Associated with marijuana, April 20 (4/20), every year—known as "420"—has become something of an unofficial holiday. Many cannabis users mark the day by smoking weed. But what is the history behind this celebratory day for marijuana lovers and its 420 moniker?

There are a few old tales that describe how this national holiday, and that special time of the day, became so iconic. Here's everything we know about how 4/20 became more than a mid-April day.

The origins of the term "420" date back to 1971 when a group of five students at San Rafael High School heard a story from a friend about a patch of weed being grown by a U.S. Coast Guard member near the coastal town of Point Reyes. The Coast Guard member was too scared to harvest it, so the teens decided to go on a treasure hunt for the marijuana patch. They met at a Louis Pasteur statue near campus at 4:20 p.m. to accommodate their school sports schedules, before heading off in search of the green gold.

The Waldos met at least once a week at the Louis Pasteur statue outside their school to scour the Point Reyes Forest nearby using a treasure map that some say was provided by the plant owner himself.

Steve Capper, one of the Waldos, said: "We would remind each other in the hallways we were supposed to meet up at 4:20. It originally started out 4:20-Louis and we eventually dropped the Louis.

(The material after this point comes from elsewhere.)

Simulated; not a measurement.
{"formula": "CaPtGe2", "space_group": "Immm", "property": "relaxed structure and formation energy", "method": {"name": "r²SCAN", "program": "dft", "known_error": "On alloys and other crystals with few anions or none in our tests, it missed measured formation enthalpies by 0.05 eV per atom and volumes by 1.5% on average. Its competing phases and elements may have used one too. Put on one zero, their energies agreed within 0.13 meV per atom in nine of ten, but about one magnetic run in fifty ended in another state."}, "notes": ["A learned potential took the relaxation's first steps, and DFT finished it. No distortion of lower symmetry was looked for, except any that an order of spins or orbitals brings, so the crystal may be unstable against one.", "The values with spin–orbit coupling rest on a further run, with no atom moved. All the others leave it out.", "The hull is built from a list of measured and predicted phases of these elements, in the same method. Most of those were relaxed by a learned potential and then loosely by DFT, which in a few left the potential's cell as it was.", "In our tests the cohesive energies of 22 transition metals missed by 0.4 eV per atom on average, and a compound carries its elements' errors in proportion.", "The states at the Fermi level are averaged over about 0.1 eV.", "A label such as Ca1 counts that element's sites, in the structure's order.", "The formation energy is relative to fcc Ca, fcc Pt and diamond Ge."], "caution": "Some of these results are doubtful; see the notes after them.", "structure": {"cell": {"a": 4.417, "b": 8.851, "c": 16.109}, "sites": [["Ca", "4g", 0, 0.247, 0], ["Ca", "4i", 0, 0, 0.2028], ["Pt", "8l", 0, 0.2505, 0.3517], ["Ge", "4i", 0, 0, 0.4229], ["Ge", "4j", 0.5, 0, 0.0748], ["Ge", "8l", 0, 0.3511, 0.1974]], "relaxed_in": "r²SCAN", "before_relaxation": {"source": "a calculated one from the Materials Project", "space_group": "Immm", "cell": {"a": 4.426, "b": 8.858, "c": 16.112}, "sites": [["Ca", "4g", 0, 0.2467, 0], ["Ca", "4i", 0, 0, 0.2031], ["Pt", "8l", 0, 0.2504, 0.3518], ["Ge", "4i", 0, 0, 0.4229], ["Ge", "4j", 0.5, 0, 0.0748], ["Ge", "8l", 0, 0.3508, 0.1973]]}}, "values": {"formation_energy_eV_per_atom": -0.788, "energy_above_hull_meV_per_atom": 0, "cohesive_energy_eV_per_atom": 4.67, "band_gap_eV": 0.0, "states_at_fermi_level_per_eV_per_atom": 0.29, "unenhanced_sommerfeld_coefficient_mJ_per_K2_per_mol_of_atoms": 0.69, "density_g_per_cm3": 8.02, "volume_Å3_per_atom": 19.68, "magnetic_order": "none", "formation_energy_with_spin_orbit_eV_per_atom": -0.78, "band_gap_with_spin_orbit_eV": 0.0, "states_at_fermi_level_with_spin_orbit_per_eV_per_atom": 0.3, "dimensions_of_bonding": 3, "is_polar": false, "nearest_neighbours_Å": {"Ge–Ge": 2.41, "Pt–Ge": 2.5, "Ca–Ge": 3.02, "Ca–Pt": 3.24}, "neighbours": {"Ca1": "4 Pt at 3.25 Å and 10 Ge (2 at 3.31, 4 at 3.33 and 4 at 3.38 Å)", "Ca2": "8 Ge (2 at 3.02, 4 at 3.03 and 2 at 3.11 Å) and 6 Pt (4 at 3.24 and 2 at 3.27 Å) [1 more Ge at 3.54 Å]", "Pt": "5 Ge (1 at 2.50, 3 at 2.51 and 1 at 2.64 Å) and 5 Ca (2 at 3.24, 2 at 3.25 and 1 at 3.27 Å)", "Ge1": "1 Ge at 2.49 Å, 2 Pt at 2.50 Å and 4 Ca at 3.38 Å [4 more Ge at 3.22 Å]", "Ge2": "1 Ge at 2.41 Å, 2 Pt at 2.51 Å and 6 Ca (2 at 3.02 and 4 at 3.33 Å)", "Ge3": "3 Pt (2 at 2.51 and 1 at 2.64 Å), 1 Ge at 2.64 Å and 4 Ca (2 at 3.03, 1 at 3.11 and 1 at 3.31 Å) [4 more Ge at 3.22 to 3.31 Å]"}, "shortest_distances_of_other_pairs_Å": {"Ca–Ca": 3.93, "Pt–Pt": 3.95}, "lowest_mixture_of_other_formulas": [{"formula": "Ca2Pt3Ge5", "space_group": "Ibam", "share_of_atoms": 0.625, "formation_energy_eV_per_atom": -0.736, "structure_is_from": "OQMD"}, {"formula": "Ca2PtGe3", "space_group": "P6/mmm", "share_of_atoms": 0.375, "formation_energy_eV_per_atom": -0.817, "structure_is_from": "OQMD"}], "energy_above_that_mixture_meV_per_atom": -22}, "notes_on_the_results": {"notes": ["Learned potentials relaxed some other structures of this formula and put them higher, and DFT didn't calculate them, so one may still be lower. The nearest is in space group Cmcm, and is estimated to lie about 20 meV per atom higher.", "The relaxed crystal is itself among the listed phases, one from the Materials Project, and the Materials Project or the COD lists a sample in its space group.", "No moments survive from a start with parallel spins.", "Its electrons could fill whole bands, but these overlap the next by at least 1.97 eV."]}, "run_times": {"relaxation_and_ground_state": ["r²SCAN single point, 2 runs (16 atoms): 28 s (120 k-points, light settings) and 39 s (45 k-points, spin-polarised) on 4 vCPUs (AMD EPYC).", "r²SCAN single point, 2 runs (16 atoms): 16 s (288 k-points) and 24 s (120 k-points, spin-polarised, light settings) on 16 vCPUs.", "r²SCAN relaxation, 2 runs (16 atoms): 20 s (135 k-points, 5 steps) and 25 s (288 k-points, 4 steps) on 16 vCPUs (AMD EPYC).", "r²SCAN single point with band energies (16 atoms, 135 k-points, bands at 123 k-points): 21 s on 16 vCPUs (AMD EPYC).", "r²SCAN single point with density of states (16 atoms, 80 k-points, 640-point k-mesh for the density of states): 19 s on 16 vCPUs (AMD EPYC).", "r²SCAN+SOC single point with density of states (16 atoms, 80 k-points, 640-point k-mesh for the density of states): 87 s on 16 vCPUs (AMD EPYC).", "Together these used 61 vCPU-minutes."]}}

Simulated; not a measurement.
{"formula": "Ba2InMoO6", "space_group": "R-3m", "property": "electric field gradients and quadrupole couplings", "method": {"name": "r²SCAN+U (U = 2.7 eV on Mo)", "program": "dft", "known_error": "In our tests on 74 crystals, none a known magnet or with a U, 83 quadrupole couplings lay typically 10% from the measured ones, but small ones can be far off, and in four salts with nearly degenerate d orbitals Fe's Mössbauer splittings were mostly 1.6 to 3 times too large."}, "notes": ["The gradients are for atoms at rest. Vzz is the tensor's principal value of largest size. A coupling is the size of eQVzz/h, for the isotope's tabulated quadrupole moment Q (Stone, IAEA, INDC(NDS)-0833, 2021). A site's number counts its element's sites in the structure's order.", "Spin–orbit coupling is left out, which can move the gradients at and beside In. In our tests it moved some heavy elements' by next to nothing, and Bi's in Bi₂Se₃ by over half.", "The gradients are those of the magnetic state, whose order, uneven filling of the orbitals or slight distortion can give a site a gradient or an asymmetry that the structure's symmetry forbids. Where it makes a site's atoms differ, the largest is given. An NQR line leaves out the hyperfine field of that order, which would split it.", "The remaining notes are on the crystal's structure and ground state.", "The gap in r²SCAN+U may be too narrow, but a U on Mo or W can also open a gap in a crystal that is really a metal.", "r²SCAN+U can choose the wrong magnetic order, or give one to a crystal that really has none.", "A U can give moments to a compound with one d electron that really has none, as it does the metal SrVO₃, and VO₂, whose ions really pair."], "caution": "Some of these results are doubtful; see the notes after them.", "structure": {"cell": {"a": 5.946, "c": 29.203}, "sites": [["Ba", "6c", 0, 0, 0.1303], ["Ba", "6c", 0, 0, 0.2816], ["In", "6c", 0, 0, 0.4054], ["Mo", "3a", 0, 0, 0], ["Mo", "3b", 0, 0, 0.5], ["O", "18h", 0.1551, 0.8449, 0.4597], ["O", "18h", 0.1566, 0.8434, 0.0382]], "relaxed_in": "r²SCAN+U (U = 2.7 eV on Mo)", "starting_structure": "a calculated one from the Alexandria database"}, "values": {"sites": {"Ba1": {"Vzz_1e21_V_per_m2": 0.06, "asymmetry": 0.0, "isotope": "137Ba", "quadrupole_coupling_size_MHz": 0.343, "highest_NQR_line_MHz": 0.172}, "Ba2": {"Vzz_1e21_V_per_m2": -0.63, "asymmetry": 0.0, "isotope": "137Ba", "quadrupole_coupling_size_MHz": 3.61, "highest_NQR_line_MHz": 1.81}, "In": {"Vzz_1e21_V_per_m2": 0.34, "asymmetry": 0.0, "Vzz_axis": "along c", "isotope": "115In", "quadrupole_coupling_size_MHz": 6.3, "highest_NQR_line_MHz": 1.05}, "Mo1": {"Vzz_1e21_V_per_m2": -16.7, "asymmetry": 0.0, "isotope": "95Mo", "quadrupole_coupling_size_MHz": 8.88, "highest_NQR_line_MHz": 2.66}, "Mo2": {"Vzz_1e21_V_per_m2": -18.9, "asymmetry": 0.0, "isotope": "95Mo", "quadrupole_coupling_size_MHz": 10.1, "highest_NQR_line_MHz": 3.02}, "O1": {"Vzz_1e21_V_per_m2": -0.92, "asymmetry": 0.97, "isotope": "17O", "quadrupole_coupling_size_MHz": 0.567, "highest_NQR_line_MHz": 0.151}, "O2": {"Vzz_1e21_V_per_m2": 5.57, "asymmetry": 0.43, "isotope": "17O", "quadrupole_coupling_size_MHz": 3.45, "highest_NQR_line_MHz": 1.0}}}, "ground_state": {"method": "r²SCAN+U", "program": "dft", "energy_above_hull_meV_per_atom": 73, "magnetic_order": "ferromagnetic"}, "notes_on_the_results": {"notes": ["By Löwdin's projections, In's p orbital along the axis of Vzz holds 0.44 electrons, and the two across it 0.43 each on average. These counts move charge from anions to cations, so they compare only between sites with like neighbours, and to about 0.03 electron. In our tests an imbalance of under 0.2 electron followed the gradient poorly.", "Where the asymmetry is near 1, Vzz's sign and axis say little.", "The remaining notes are on the crystal's structure and ground state.", "The electrons with a U may settle in several states, and this is the lowest that a search found in this cell."]}, "run_times": {"this_property": ["r²SCAN+U single point with electric field gradients (20 atoms, 256 k-points, spin-polarised): 28 s on 16 vCPUs (Intel Xeon).", "r²SCAN+U single point (20 atoms, 256 k-points, spin-polarised): 32 s on 16 vCPUs (Intel Xeon).", "Together these used 16 vCPU-minutes."]}}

"We'd meet at 4:20 and get in my old '66 Chevy Impala and, of course, we'd smoke instantly and smoke all the way out to Pt. Reyes and smoke the entire time we were out there. We did it week after week," Capper said, adding "We never actually found the patch."

4/20 becomes a code word

While they weren't successful in finding the hidden cannabis plant, the Waldos managed to introduce a new lasting code word for weed smokers.

Capper said "I could say to one of my friends, I'd go, 420, and it was telepathic. He would know if I was saying, 'Hey, do you wanna go smoke some?' Or, 'Do you have any?' Or, 'Are you stoned right now?' It was kind of telepathic just from the way you said it."

"Our teachers didn't know what we were talking about. Our parents didn't know what we were talking about," he added.

The use of the term spread further thanks to the group's connection to The Grateful Dead. The legendary rock band was based in the Marin County hills at the time, just blocks from the high school that the Waldos attended.

The father of Mark Gravitch (one of the Waldos) managed real estate for the band, while the brother of Dave Reddix (another Waldos member) managed a Grateful Dead sideband. The brother was also good friends with Grateful Dead bassist Phil Lesh.

The Grateful Dead practiced at a rehearsal hall in San Rafael, California: "So we used to go hang out and listen to them play music and get high while they're practicing for gigs," Reddix said.

"But I think it's possible my brother Patrick might have spread it through Phil Lesh. And me, too, because I was hanging out with Lesh and his band [as a roadie] when they were doing a summer tour my brother was managing," he added.

Capper said: "We'd go with [Gravitch's] dad, who was a hip dad from the '60s. There was a place called Winterland and we'd always be backstage running around or onstage and, of course, we're using those phrases.

Gradually, their terminology spread through the Grateful Dead community into the wider stoner culture, Bloom said. 

Wider cultural trend

On Dec. 28, 1990, a group of Deadheads in Oakland handed out flyers that invited people to smoke “420” on April 20 at 4:20 p.m. One ended up with Steve Bloom, a former reporter for High Times magazine, an authority on cannabis culture. The magazine printed the flyer in 1991 and continued to reference the number. Soon, it became known worldwide as code for marijuana. In 1998, the outlet acknowledged that the “Waldos” were the “inventors” of 420.

Bloom, now the publisher of Celebstoner.com, has credited the people who wrote the flyer for the date’s reputation as an annual gathering of pot smokers. “They wanted people all over the world to get together on one day each year and collectively smoke pot at the same time,” he wrote in 2015. “They birthed the idea of a stoner holiday, which April 20 has become.” 

Ways to celebrate

Watch a weed documentary

Take a deep dive into the history of cannabis by watching a marijuana documentary, such as The Grass is Greener, The Culture High and The Legend of 420.

Geek out on a marijuana podcast

Explore more topics around cannabis in the podcast Brave New Weed, which offers "high-minded conversations for the post-prohibition era," according to its website.

Try some cannabis recipes

Try a recipe or two from the book Bong Appétit: Mastering the Art of Cooking with Weed, which is "for a new generation interested in making serious, sophisticated food—with weed," according to its description on Amazon.

Learn about pot etiquette

From how to bring pot to a dinner party and "respectfully use it as a guest" to giving it as a gift and "how to behave at a dispensary," learn all about the social etiquettes around cannabis from the book Higher Etiquette: A Guide to the World of Cannabis from Dispensaries to Dinner Parties.